# Your goal
In the passage on tragedy below, what does the Greek word tragodia literally mean?

# Passage to read

In it's broadest sense, a tragedy is any calamitous event which results in great loss and/or misfortune. In the dramatic sense, however, a tragedy is something much more specific, more than just a story with a sad ending. A tragedy is a play which deals in a grand poetic style with the misery of man in his higher aspects. The word is of Greek origin, from tragodia meaning literally "goat song" (from the Greek tragos "goat" plus oide "song"). How this strange conjunction occured is lost in the mists of time, but one theory is that it derived from satyric drama, from which tragedy itself evolved, in which the performers were dressed in goatskins to represent satyrs (half-goat beings).
In drama, a tragedy is a plot wherein some inherent flaw in the character of the principal protagonist eventually leads to his or her downfall, and, usally, death. These are elements that can clearly be seen in the greatest of all the dramatic tragedies, those penned by William Shakespeare, eg. Hamlet, King Lear, MacBeth etc. Hamlet's flaw was indecision, Lear's was pride, and MacBeth's was ambition.

# Data to examine
Approximate values from a learned model for known or invented materials (not simulated directly):

ML-r2SCAN predicts that Ti4Pd4Au [I4/mmm] has a G-modulus of 55 GPa.

ML-r2SCAN predicts that La₄AlN₅ [I4, tetragonal] has a B_0 of 117 GPa.

ML-r²SCAN+rVV10 gives amorphous Al59Ni41 oxide (remark: a learned potential made the glass) a Young's modulus of 138 GPa.

ML-r²SCAN with HSE06 band edges gives Nb3Ir on diamond(111) (remark: this method failed a lab check) a Schottky barrier height for electrons of 4.03 eV.

ML-r2SCAN predicts that Cs₂NaAl₃F₁₂ [P2₁/m, monoclinic] (at 300 K) has a lattice thermal conductivity κ_l in the absence of isotopic disorder of 1.37 W/(m K).

ML-r2SCAN predicts that Mg4Te3O [R3m] has a lattice contribution to the thermal conductivity at 300 K (directional average, single isotope per element, r2SCAN + BTE) of 4.9 W/(m K).

ML-HSE06 predicts that Y₀.₅₃Ta₀.₃₂La₀.₁Si₀.₀₅O₁.₈₄₅ glass (remark: a learned potential made the glass) has an estimated band gap including tail states of 5.03 eV.

ML-r2SCAN gives Lu₂Rh₉B₆ [P6/mmm, hexagonal] a B_0 of 230 GPa.

ML-r²SCAN+U predicts that Bi3O5 [P-1] has a G-modulus of 30.5 GPa.

ML-r2SCAN predicts that PaAl₆SbOs₂Pd [P2₁/m, monoclinic] (remark: without LO-TO splitting) has a highest optical phonon frequency at Γ of 402 1/cm.

ML-HSE06 gives the point defect S(Si) in Ag₂BeSiS₄ [I4̄, tetragonal] (remark: further charges may be stable) an ε(+1/0) − E_v of 0.92 eV.

ML-r2SCAN predicts that the a-SiO₂/a-HfO₂ heterostructure with a ternary oxide interlayer of 75 cation% Nd and 25 cation% Mg (remark: a learned potential made the glass; this method failed a lab check; the HfO2 is largely crystalline) has a ΔV_T of -0.543 V.

ML-RPBE predicts that Zn₂Ag₈SnRu₁₅Pt₄(112̄0) [P3̄m1, trigonal] has an E_ads(N) from RPBE of -0.32 eV.

ML-r2SCAN predicts that Sr₂NiTe₄ [Pbam, orthorhombic] has a G-modulus of 15.2 GPa.

ML-r2SCAN gives Ca₂MoOsAl₄ [P2₁/m, monoclinic] a G-modulus of 42.5 GPa.

ML-r2SCAN predicts that a HfTi gate on a-HfO₂, with 2 O/nm² at the interface (remark: a learned potential made the glass; this method failed a lab check) has an effective workfunction Φ_eff of 3.55 eV.

ML-r2SCAN gives the point defect V(Cu)[0] in Sc₃CuSi₃ [Pnma, orthorhombic] (Cu-rich) an E_form of 1.53 eV.

ML-r2SCAN predicts that the (40-1) surface of Mn2TiTe6 [C2/m] has a work function of 5.11 eV.

ML-DD-RSH-CAM predicts that the point defect Sᵢ in BaY₂S₄ [Pnma, orthorhombic] (remark: further charges may be stable) has an ε(+1/0) − E_v of 0.71 eV.

ML-PBEsol gives SrPt₄ [I4̄3m, cubic] a heat of formation of -0.52 eV/atom.

ML-r²SCAN+rVV10 with HSE06 band edges predicts that the point defect Hᵢ in Nb₂S₉ [P1̄, triclinic] (remark: further charges may be stable) has an ε(+1/0) − E_v of 0.30 eV.

ML-HSEsol gives Mg₉Zn₂AsS₁₂ [Cm, monoclinic] an estimated bandgap energy of 1.20 eV.

ML-r²SCAN+rVV10 with HSE06 band edges gives a film of P3₁21 AlPO₄(0001) on P6₃/m AcBr₃(101̄0) a valence-band edge of AlPO₄ above that of AcBr₃ of -1.67 eV.

ML-r2SCAN predicts that ScPd₆Ga(010) [Cmmm, orthorhombic] has a work function of 4.64 eV.

ML-HSE06+D3 predicts that the point defect V(Te)[0] in FrAc₂SbTe₂ [P3̄m1, trigonal] (Te-rich) has an E_form of 4.34 eV.

ML-r2SCAN gives a solid solution of mercury in molybdenum at a temperature of 500 K a grain-boundary segregation free energy ΔG_seg of -1.31 eV.

ML-r2SCAN predicts that SrCuGe₂O₆ [P2₁/c, monoclinic] (remark: without LO-TO splitting) has a highest optical phonon frequency at Γ of 850 1/cm.

ML-r²SCAN+U and HSE06 predicts that CaSc₂InNi₂O₁₀ [P1̄, triclinic] has an ε_∞ of 5.78.

ML-DD-RSH-CAM gives interstitial H in WMoS4 [Amm2] (remark: further charges may be stable) an ε(+1/0) − E_v of 0.97 eV.

ML-r²SCAN+rVV10 predicts that Sc₂Tl₃GeBiSe₈ [C2, monoclinic] has a heat of formation of -0.92 eV/atom.

ML-r2SCAN gives LiPd₂Ga [P4/mmm, tetragonal] a plasma energy ħω_p (r2SCAN) of 6.05 eV.

ML-r²SCAN+rVV10 predicts that the Zr-ended CaZrO₃(010) (orthorhombic perovskite structure)–Sb(0001) interface (remark: this method failed a lab check) has an interfacial work of separation of 0.43 J/m^2.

# Exercise response
"Goat song"